Posts Tagged ‘Personal Development’

Automatic for the people

Thursday, January 6th, 2011

I’m watching The Brain: A Secret History on BBC4, about Mind Control. In amongst a scarily breezy canter through the history of ECGs and MK Ultra is the point that its not just dogs and pidgeons that respond reliably to Pavlovian rewards. So in my quest for self improvement, do I need a specky bloke in a white coat to chuck me a scooby-snack whilst zapping my backside off the sofa? Are humans really so automatic?

The Self-Help Industry

Thursday, January 6th, 2011

I’m currently pinned to the sofa waiting for the boiler man to show up, which is my excuse for watching Paul McKenna’s “I Can Change Your Life”. The expert self-publicist is currently featuring people with deeper problems – a middle-aged female agrophobic who can’t be alone in the house for more than 10 mins who has 9 kids (well if you don’t get out much..!) Coming up later is a compulsive gambler and a bloke with a flying phobia.  (Update – McKenna: “The good thing about ringing agrophobics is they’re always in”)

I don’t have any deep-rooted problems – I’m reasonably adept at understanding myself and what is rational thinking and what isn’t. Having said that, I’m not some super human, there is room for improvement. People exist who run marathons, are superb musicians and heart-surgeons in their spare time. Good for them.

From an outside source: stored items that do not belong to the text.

ML estimates for possibly hypothetical materials:

At the ML-r2SCAN meta-GGA level, cubic Hf2N4Ti (Fd-3m) shows a Young's modulus (Y) of 306 GPa.
According to ML-r2SCAN meta-GGA, Ta2TeO7 (P-1) has an optical refractive index of 2.22.
At the ML-r2SCAN meta-GGA level, trigonal Mn2O6Ti (P-31m) shows an energy difference from the first conduction band to the next with the same spin of 0.01 eV.
At the ML-r2SCAN+rVV10 level, Al4AsP2N (Cmcm) shows a hole DOS mass m_dh of 1.36 m₀.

# Surrogate-model predictions for real and hypothetical materials (not simulated directly)

Q: What does ML-r2SCAN meta-GGA give for Ba4Mg3Zn (space group Pmm2, orthorhombic)?
A: The DOS at EF is 0.88 per eV per atom.

Task: estimate the ML-r2SCAN meta-GGA result for Lu5Sc4Y4 (space group P-421m, tetragonal).
Answer: DOS at EF 1.04 per eV per atom

Task: estimate the ML-r²SCAN+rVV10 result for PuSnOS2 (space group P6322).
Answer: DOS at EF 0.619 per eV per atom

Q: What does ML-r2SCAN meta-GGA give for Ba2CaAg (space group P4mm, tetragonal)?
A: The DOS at EF is 0.80 per eV per atom.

Properties predicted by machine learning:

ML-r²SCAN+U run on FeClO2 (P2/c) finished: enthalpy of formation = -0.94 eV per atom
ML-DFT-r2SCAN run on TiEr2O5 (P2_1/c) finished: enthalpy of formation = -3.74 eV per atom
ML-DFT-r2SCAN run on AlCaLiF6 (Imma) finished: enthalpy of formation = -3.81 eV per atom
ML-DFT-r2SCAN run on Gd4O2NH5 (P-42m) finished: enthalpy of formation = -1.71 eV per atom
ML-DFT-r2SCAN run on NaCa3Ge2Ta2O12 (Pn-3m) finished: enthalpy of formation = -2.72 eV per atom
ML-r²SCAN+rVV10 run on KLuSe4 (I4/m) finished: enthalpy of formation = -1.28 eV per atom
ML-DFT-r2SCAN run on AlGaNiSO3 (R3m) finished: enthalpy of formation = -1.95 eV per atom
ML-BEEF-vdW run on Ti2SiSn4O14 (P4_2/mnm) finished: enthalpy of formation = -2.26 eV per atom
ML-DFT-r2SCAN run on Zn2CoGe (C2) finished: enthalpy of formation = -0.01 eV per atom
ML-r²SCAN+rVV10 run on MgBaS2 (Pmn2_1) finished: enthalpy of formation = -2.01 eV per atom
ML-DFT-r2SCAN run on Ni3Cu5Fe3Sc (P4/mmm) finished: enthalpy of formation = -0.06 eV per atom
ML-r²SCAN+U run on CuCa6P2O12 (C2/m) finished: enthalpy of formation = -3.00 eV per atom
Formula	Functional	Remark	Hole barrier from the first layer into the second [eV]
InP₀.₆₈₇₅As₀.₃₁₂₅/Ga₀.₃₇₅In₀.₆₂₅As heterostructure grown on GaSb(001)	ML-HSE06+SOC	this method failed a lab check	-0.27
AlP₀.₇₅As₀.₂₅/Ga₀.₄₃₇₅Al₀.₅₆₂₅As heterostructure grown on AlP(110)	ML-HSE06+SOC	this method failed a lab check	-0.81
GaSb/Al0.8125Ga0.1875As0.1875Sb0.8125 on GaSb(001)	ML-HSE06+SOC	this method failed a lab check	0.44
Al₀.₀₆₂₅Ga₀.₉₃₇₅As₀.₅₆₂₅Sb₀.₄₃₇₅/In₀.₆₈₇₅Ga₀.₃₁₂₅As₀.₅P₀.₅ heterostructure grown on InP(001)	ML-HSE06+SOC	this method failed a lab check	0.50
InP₀.₅₆₂₅As₀.₄₃₇₅/ZnTe₀.₇₅S₀.₂₅ heterostructure grown on InP(110)	ML-HSE06+SOC	this method failed a lab check	0.09
Ga₀.₈₇₅In₀.₁₂₅As/In₀.₁₂₅Al₀.₁₈₇₅Ga₀.₆₈₇₅As heterostructure grown on GaAs₀.₃₁₂₅P₀.₆₈₇₅(001)	ML-HSE06+SOC	this method failed a lab check	0.12
Al₀.₁₈₇₅In₀.₈₁₂₅As/GaP₀.₅₆₂₅As₀.₄₃₇₅ heterostructure grown on InP(001)	ML-HSE06+SOC	this method failed a lab check	-0.05
Ga₀.₅₆₂₅Al₀.₄₃₇₅As/In₀.₃₇₅Al₀.₄₃₇₅Ga₀.₁₈₇₅P heterostructure grown on GaAs(001)	ML-HSE06+SOC	this method failed a lab check	0.47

Cu2HgGeSe3S(010) in Cm | ML-RPBE | adsorption energy of OOH by RPBE: 3.92 eV
In3Te in P4/mmm, (113) surface | ML-RPBE | adsorption energy of COOH by RPBE: 0.29 eV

Predictions of a model fitted to DFT (not calculations)

With ML-r2SCAN, we obtain for Na$_{2}$ZrSi$_{2}$O$_{7}$ (space group P$\bar{1}$) (T = 300 K) a lattice heat diffusivity of 0.86 mm²/s.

# Machine-learning estimates for materials that may not exist

Cu8SrBa3Te8 (Pm) / ML-DFT-r2SCAN / modulus of elasticity in shear: 21.1 GPa
a-Si–Sb–Se (46 at.% Si, 25 at.% Sb and 29 at.% Se) / ML-DFT-HSE06 (remark: a learned potential made the glass) / estimated energy gap excluding band tails: 1.70 eV
a-AlYZrOx (Al:Y:Zr = 83:11:6) / ML-r2SCAN+rVV10 (remark: a learned potential made the glass) / material density: 3.60 g/cm3
Nb4Ni3Ge3B4 (F-43m) / ML-DFT-r2SCAN (remark: without LO-TO splitting) / ω_max(Γ): 669 1/cm
crystalline Re3Ni/a-HfO2 interface, interfacial oxygen 2 nm⁻² / ML-DFT-r2SCAN (remark: a learned potential made the glass) / unrelaxed work of adhesion: 2.13 J m-2
a-SiO2/(V,Te)Ox/a-HfO2 (V:Te = 75:25 in the interlayer) / ML-DFT-r2SCAN (remark: a learned potential made the glass; this method failed a lab check; the HfO2 is largely crystalline) / ΔVth: -0.474 V
NbBaCsSe4 (P2_1/m) / ML-r2SCAN+rVV10 / K0: 18.9 GPa
Na2Fe3O6 (P-1) / ML-r2SCAN+U / effective hole mass: 4.1 m0
SrTl(110) contact to BaPdS2(010) / ML-r2SCAN+rVV10 with HSE06 band edges (remark: this method failed a lab check) / n-type barrier height: 0.03 eV
Ti2Mg3O7 (Imm2) / ML-DFT-r2SCAN / electronic contribution to the dielectric constant: 4.38
MgIn on GaAs(001) / ML-r2SCAN with HSE06 band edges (remark: this method failed a lab check) / n-type barrier height: 0.49 eV
LiTe2 (Pa-3), Li migration by the vacancy mechanism, path: the easiest / ML-r2SCAN on a learned potential's paths / barrier height for migration: 0.51 eV
a-Ge–Si–As–Te (10 at.% Ge, 21 at.% Si, 43 at.% As and 26 at.% Te) / ML-r2SCAN+rVV10 (remark: a learned potential made the glass) / modulus of elasticity in tension: 29.1 GPa
Cu3TaS4(110) on BaS(100) / ML-r2SCAN+rVV10 with HSE06 band edges / hole barrier from Cu3TaS4 into BaS: 0.34 eV
(10-1) ZrAg2F6 surface (P2_1/c), from the bulk band edges / ML-DFT-r2SCAN / IP: 7.07 eV
OsLaBa2O6 (Fm-3m) / ML-DFT-HSE06 / electronic contribution to the dielectric constant: 4.73
NiSi2(110)/monolayer SnO contact / ML-r2SCAN+rVV10 / rigid work of separation: 0.92 J m-2
LiRhO2(10-14)/YN(100) interface / ML-r2SCAN+rVV10 (remark: this method failed a lab check) / work of separation W_sep: 1.77 J m-2
InN(11-20)/CoCr2O4(100) interface / ML-r2SCAN+rVV10 (remark: this method failed a lab check) / work of separation W_sep: 2.51 J m-2
In0.625Al0.375P/Si0.125Ge0.84375Sn0.03125 on Si0.21875Ge0.78125(001) / ML-HSE06 with spin–orbit coupling (remark: this method failed a lab check) / hole barrier from In0.625Al0.375P into Si0.125Ge0.84375Sn0.03125: -1.09 eV
Zn5SeS4 (I-4m2), selenium-on-zinc antisite (Se_Zn) / ML-r2SCAN with HSE06 band edges (remark: further charges may be stable) / (+1/0) donor level above the valence band: 0.72 eV
amorphous Si63Al25Y12 oxide / an ML model of a learned potential / mass density ρm: 2.66 g/cm3
a-Al-Zr-Hf-O-N (cation ratio Al:Zr:Hf = 38:36:26, N/(N+O) = 0.5) / ML-r2SCAN+rVV10 (remark: a learned potential made the glass) / material density: 6.10 g/cm3
(111) Ca2Si5N8 surface (C2/m) / ML-DFT-r2SCAN / surface energy per unit area: 1.95 J m-2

But while we’re all wise to the wiles of the diet industry, making women (and increasingly, men) feel ugly and fat, there is a whole self-help industry dedicated to making people feel generally not good enough. It fills ranks of shelves in bookshops, and the internet is cluttered with it. Like all advertising, it creates a fear – that we’re not successful enough, fit enough, attractive enough, rich enough, loved enough. Then it promises the solution, but its a mirage. Mostly we will stay as we are, but why? Most would benefit from some improvements, so what stops us? The books say fear, I suspect it’s more laziness. I am incredibly lazy. But it’s more complex than that. Why do I (and again, I’m pretty sure, its not just me) not do things I positively enjoy? What is the psychology behind that?